My own personal re-connection with nature came in 2011, through 250 walks into the local landscape simply noting the everyday things in nature. During that year I found that a journey of discovery is not just to wild landscapes, but also finding wilderness in simple places close to home. The writing developed from the re-discovery of the natural year to an exploration of the interface between nature and mind. Through regular engagement with everyday nature, I found a universal story about our connection to it – a story of a unity of life, mind and nature. Those 100,000 words, written on foot while walking the rivers of human habit across the landscape, laid the foundations for the research featured on this blog – indeed the 3 Good Things in Nature intervention was inspired by my experience.
“That night I was held firm to the ground in the silent darkness. At five, a robin lowered its rope of song and my mind climbed its strands until I was on its perch watching the sound work its way through the air, like plasma filaments extending to illuminate a willing ear. It continued to sing alone for sometime, until, in the distance, a blackbird harpooned the sky, causing others to cast forth their lines and capture the morning.”
“Here is a journey to savour, be delighted by and inspired to go and see for oneself.

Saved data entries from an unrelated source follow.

DFT results

We ran r2SCAN on an O atom (bonded to 3 In and 1 Zn; 3.05 Å from the defect) at an O vacancy holding two H (charge 0; as two H on metals; the missing O was bonded to 1 In, 1 Ga and 2 Zn; nearest metals Zn at 1.9 Å, Ga at 1.9 Å, Zn at 2.2 Å, In at 2.8 Å and Ga at 3.4 Å) in amorphous phase of In-Ga-Zn-O with 3:1:2 cation stoichiometry (remark: not checked against measurements; a learned potential made the glass; with the core hole its sign may differ) and found that its initial-state oxygen 1s core-electron binding energy minus its mean value in the film without defects is 0.00 eV and its O 1s BE shift (initial state only, same atom, defective minus pristine) is -0.10 eV.

We ran r2SCAN+rVV10 on Br$_2$ adsorbate on the clean (0001) surface of ruthenium (coverage 0.99 per nm², reacted: split into 2 × Br (on Ru), 1 Br-Br bond opened) and found that its nonlocal vdW term of the adsorption energy is -0.46 eV.

We ran PBEsol on HSE06 geometries on a Si dangling bond (backed by two Si and one O) (charge -1; at the Si/SiO2 interface at the channel's lower face; nearest its centre are Si at 0.0 Å, O at 1.7 Å and Si at 2.4 Å) in a stack of film of HfO$_2$ on nitrided-SiO$_2$/Si(001) (remark: atoms' shifts narrowly missed their lab check; one small model of the interface) and found that its defect-induced Si 2p BE shift in the initial-state approximation (one atom, 3.8 Å from the defect center) is -0.37 eV, its defect-induced O 1s BE shift in the initial-state approximation (one atom, 3.9 Å from the defect center) is -0.24 eV, its defect-induced ΔE$_B$(Si 2p) (initial state, averaged over 2 atoms 4.0 Å from the defect center) is -0.34 eV, its defect-induced O 1s BE shift in the initial-state approximation (one atom, 4.0 Å from the defect center) is -0.19 eV, its initial-state contribution to the defect-induced O 1s binding-energy shift ΔE$_B$, averaged over 3 atoms 4.1 Å from the defect center (algebraically lower of 2 distinct shifts at that distance) is -0.31 eV and its defect-induced O 1s XPS binding energy shift in the initial-state approximation for the one atom of the higher-valued of 2 types located 4.1 Å from the center of the defect is -0.15 eV.

When gaseous Zn(dmae)2⁻ (doublet, anion of: bis(2-dimethylaminoethoxo)zinc) is calculated with ωB97X-D3(BJ) (remark: the ion is at best metastable), the ZPE correction is 7.831 eV.

When Ta(HN(CH3)2)(N(CH3)2)(NH2) adsorbed on N-terminated ε-TaN(10-11) is calculated with RPBE//rev-vdW-DF2 (remark: the same calculation in rev-vdW-DF2 missed its lab check), the formation energy w.r.t. Ta(s) + CH$_4$(g) + NH$_3$(g) + H$_2$(g) is 2.84 eV.

We ran r2SCAN on an O atom (bonded to 1 In and 2 Ga at 1.83 to 2.19 Å) in low-density a-InGaZnO$_4$ (ρ = 5.53 g/cm³) (quenched structure 3, no defects) (remark: such values missed their lab check; a learned potential made the glass) and found that its NQCC C_Q for ¹⁷O is 4.90 MHz and its asymmetry parameter η of the electric field gradient tensor is 0.23.

When rutile TiO$_2$ with 1 Ti replaced by Dy and 1 interstitial hydrogen in a supercell of 8 formula units (lowest-energy arrangement identified, unstressed, P1, a ≤ b in the ideal rutile setting, single-domain constant-strain response at 0 K) is calculated with LDA (remark: the same calculation in r2SCAN+rVV10 missed its lab check; undoped rutile TiO2 comes out much too soft), the ε$_r$ along c between E = −1 and +1 MV/cm is 74.0, the change in c-axis polarization on applying 1 MV/cm along c with the stiffer polarity is 6.35 μC/cm2, the volumetric energy density stored at a c-axis bias of 1 MV/cm of the stiffer polarity is 3.14 J/cm³, the field-induced polarization at 1 MV/cm along c (softer field polarity) is 6.58 μC/cm2 and the capacitive energy density at a c-axis field of 1 MV/cm (dielectrically softer polarity) is 3.30 J/cm³.

When AlH(CH$_3$)$_2$_ad → AlH(CH$_3$)_ad + CH$_3$_ad on CuAl$_2$(001) (θ phase, Al-terminated, 2.2 preadsorbed acac/nm²) (1.83 nm² cell, acac: acetylacetonate) is calculated with harmonic transition-state theory on optB88-vdW//rev-vdW-DF2 (remark: the same calculation in rev-vdW-DF2 missed its lab check on clean surfaces' barriers; the layer has a lower arrangement that the search missed; the surface itself rearranges; counts from the reactant's rearranged layer), the log10 of the reactive uptake coefficient at 300 °C, excluding site blocking by the layer is 0.0.

When the reaction C2H5* → H* + C2H4(g) (β-hydride elimination; the group's β H atom goes to a surface Ge atom that is two bonds from its site) at the two atoms of one dimer (Ge-C2H5 and Ge-H) on otherwise clean Si(001)-(2×1) with a Ge top layer (surface supercell of 2.36 nm²) is calculated with transition-state theory on rev-vdW-DF2//r2SCAN+rVV10 (remark: not checked against measurements; a spin crossing wasn't calculated; a state with two lone dangling bonds may have a lower, spin-polarized form; the products lie above the transition state), the log10 k (k in s⁻¹) at 400 °C is 1.7, the log10 k (k in s⁻¹) at 600 °C is 4.4, the log10 k (k in s⁻¹) at 800 °C is 6.1 and the log10 k (k in s⁻¹) at 1000 °C is 7.3.

We ran rev-vdW-DF2 on Ta(CH$_3$CH(CH$_2$)CH$_3$)F$_4$ on Al-terminated Al$_3$Ta(110) and found that its net charge of the adsorbed species by Bader analysis is -2.18 e, its work function change upon adsorption at one adsorbate per 1.4 nm² is -0.09 eV and its harmonic ν$_{max}$ of the adsorbate is 3021 1/cm.

We ran r2SCAN on a Cu dopant on a Hf site (CuHf) in monoclinic hafnium dioxide (total magnetic moment 1 μB for q = 0 and 2 μB for q = -1, metastable configuration at q = 0) (remark: the same atoms are lower as another defect; may be a broken-symmetry spin state; the spin is unsure) and found that its mass-weighted displacement ΔQ between charge states 0 and -1 is 2.18 amu^½ Å and its largest atomic displacement between the 0 and -1 charge states is 0.11 Å.

When the reaction Al(CH3CH(CH2)CH3)3Cl* + CoCl* → Al(CH3CH(CH2)CH3)2Cl* + Co(CH3CH(CH2)CH3)Cl* on Al/Co-terminated CoAl(110) is calculated with rev-vdW-DF2 (remark: this method puts whole depositions too far uphill; the program warned about an electronic state), the reaction energy relative to isolated adsorbed species, without coadsorbate interactions is -0.72 eV.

A new type of mindfulness and presence in the world.” – Prof. Paul Gilbert, OBE – Author of The Compassionate Mind.
“Guided by the philosophy of the Victorian naturalist and philosopher Richard Jefferies, this atmospheric and unique account takes time to consider the reality of individual trees, birds, and other natural phenomena. Miles aligns and merges the meeting places between research and creativity with skill and precision, so that the two complement one another. In doing so he achieves something new – a style and concept in the tradition of Jefferies, but very much based in contemporary pertinent questions of the relations between mind and the surrounding world of matter.” – Dr Rebecca Welshman – co-author Richard Jefferies: an Anthology (2010).
The writing formed two books, Needwood and A Blackbird’s Year. A hundred or so copies were printed and there is potential for wider publication.